Jacobian Regularization for Mitigating Universal Adversarial Perturbations

TL;DR

This paper introduces Jacobian regularization as a method to significantly improve neural network robustness against universal adversarial perturbations, enabling practical defenses without losing accuracy.

Contribution

The work derives bounds on UAP effectiveness using Jacobian norms and empirically demonstrates that Jacobian regularization enhances robustness fourfold while preserving clean performance.

Findings

Jacobian regularization increases robustness to UAPs by up to four times.

A new metric correlates strongly with actual robustness against shared perturbations.

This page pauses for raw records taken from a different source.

## Si(100)-(2×1), with one Cl on each dimer atom, etch step (*Si)2(*SiCl)Si• + CHF3(g) → (*Si)2(*SiCl)SiF + CHF2(g) (the dangling bond taking F from CHF3), 1.18 nm² cell
r²SCAN+rVV10 results
change in outward dipole moment per cell from the initial surface to the transition state: 0.34 e Å
Hirshfeld charge on the reacting Si atom at the transition state: 0.09 e
Hirshfeld charge on the reacting C atom at the transition state: 0.25 e
Hirshfeld charge on the reacting F atom at the transition state: -0.14 e
Δμ per cell along the outward normal (final minus initial surface, any gaseous product removed): -0.07 e Å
Simulation summary

Task: estimate the PBEsol result for In₅As₃Sb₂ (I-4m2, #119).
Answer: E_form -0.13 eV atom⁻¹

Task: estimate the r2SCAN result for In3BN4 (P-43m).
Answer: E_form -0.07 eV atom⁻¹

Calculated properties

| crystal | space group | system | method | remark | result |
|---|---|---|---|---|---|
| sapphire (aluminum oxide) | - | interstitial H, charge -1, S6 symmetry, local vibrational mode: the 2nd highest of 2, a bend or wag of H across its bonds to Al and Al, 2-fold degenerate | r²SCAN | - | harmonic frequency shift on replacing the defect's hydrogen with deuterium -376.5 1/cm; harmonic frequency ratio r = ω(H)/ω(D) for deuterium substitution of the defect's hydrogen 1.369 |
| zinc-blende AlP | F-43m | Sb on Al's site, charge +2, no free-carrier scattering, 1e20 defects/cm³ | r2SCAN + T-matrix and Boltzmann transport | this method missed its lab check on dopants that give free carriers; the defect's scattering is probably a little low | lattice thermal conductivity κ<sub>L</sub> at 200 K 57.8 W/m·K; lattice thermal conductivity κ<sub>L</sub> at 400 K 34.5 W/m·K; lattice thermal conductivity κ<sub>L</sub> at 600 K 25.1 W/m·K |
| gaseous Si(OMe)2 | - | name: dimethoxosilicon | ωB97M-V//ωB97X-D3(BJ) | - | Si 3s contribution to the hole orbital after ionisation without geometry relaxation 40 %; Si 3p contribution to the hole orbital after ionisation without geometry relaxation 27 %; O 2p contribution to the hole orbital after ionisation without geometry relaxation 22 %; C 2p contribution to the hole orbital after ionisation without geometry relaxation 4 %; rms radius of the hole orbital for vertical ionization 1.6 Å |
| gas-phase insertion pathway from RhCl3 + SiH2 to Rh(SiH2Cl)Cl2 | - | - | ωB97X-D3(BJ) | a ground state's spin is unsure | reaction entropy ΔS<sub>r</sub> (298 K, 1 bar) -141.2 J/(mol K); zero-point energy difference (products minus reactants) 17.8 kJ/mol |
| gas-phase dissociation MoCpCl(CO)3 → MoCl(CO)3 + Cp | - | - | B2GP-PLYP-D3(BJ)//ωB97X-D3(BJ) | not checked against measurements | 0 K bond dissociation energy 3.66 eV |
| amorphous In-Ga-Zn oxide (In:Ga:Zn = 3:1:1) | - | O atom (bonded to 4 In at 2.11 to 2.37 Å), defect-free, quenched sample 3 | LAK on r2SCAN geometries | such values missed their lab check; a learned potential made the glass | C_Q (e²qQ/h) of ¹⁷O 1.06 MHz |
| 3C-SiC | F-43m | Er on C's site, charge +3, Er relaxed off the site, like an interstitial beside a vacancy, no free-carrier scattering, 1e20 defects/cm³ | r2SCAN + T-matrix and Boltzmann transport | this method missed its lab check on dopants that give free carriers; the defect's scattering is probably a little low | mode-averaged phonon-defect scattering rate at 2 THz with only the interatomic force constants (IFCs) perturbed 0.58 ns⁻¹; mode-averaged phonon-defect scattering rate at 3 THz with only the interatomic force constants (IFCs) perturbed 6.9 ns⁻¹; mode-averaged phonon-defect scattering rate at 4 THz with only the interatomic force constants (IFCs) perturbed 230 ns⁻¹; mode-averaged phonon-defect scattering rate at 6 THz with only the interatomic force constants (IFCs) perturbed 110 ns⁻¹; mode-averaged phonon-defect scattering rate at 8 THz with only the interatomic force constants (IFCs) perturbed 220 ns⁻¹; mode-averaged phonon-defect scattering rate at 12 THz with only the interatomic force constants (IFCs) perturbed 180 ns⁻¹ |
| otherwise H-terminated Si(110) | - | band of the torsion of SiH bonded to Si (mixed with the bend of H bonded to two Si; one mode per cell) at the reacting site after the step SiH2CH3* → SiH* + CH4(g) (at two bonded surface atoms (Si-SiH2CH3 and Si-H)), 1.3 nm² surface cell | rev-vdW-DF2 | the product may have lower forms | harmonic vibrational frequency 506 1/cm |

Practical universal attacks can be mitigated without sacrificing clean accuracy.

Abstract

Universal Adversarial Perturbations (UAPs) are input perturbations that can fool a neural network on large sets of data. They are a class of attacks that represents a significant threat as they facilitate realistic, practical, and low-cost attacks on neural networks. In this work, we derive upper bounds for the effectiveness of UAPs based on norms of data-dependent Jacobians. We empirically verify that Jacobian regularization greatly increases model robustness to UAPs by up to four times whilst maintaining clean performance. Our theoretical analysis also allows us to formulate a metric for the strength of shared adversarial perturbations between pairs of inputs. We apply this metric to benchmark datasets and show that it is highly correlated with the actual observed robustness. This suggests that realistic and practical universal attacks can be reliably mitigated without sacrificing clean accuracy, which shows promise for the robustness of machine learning systems.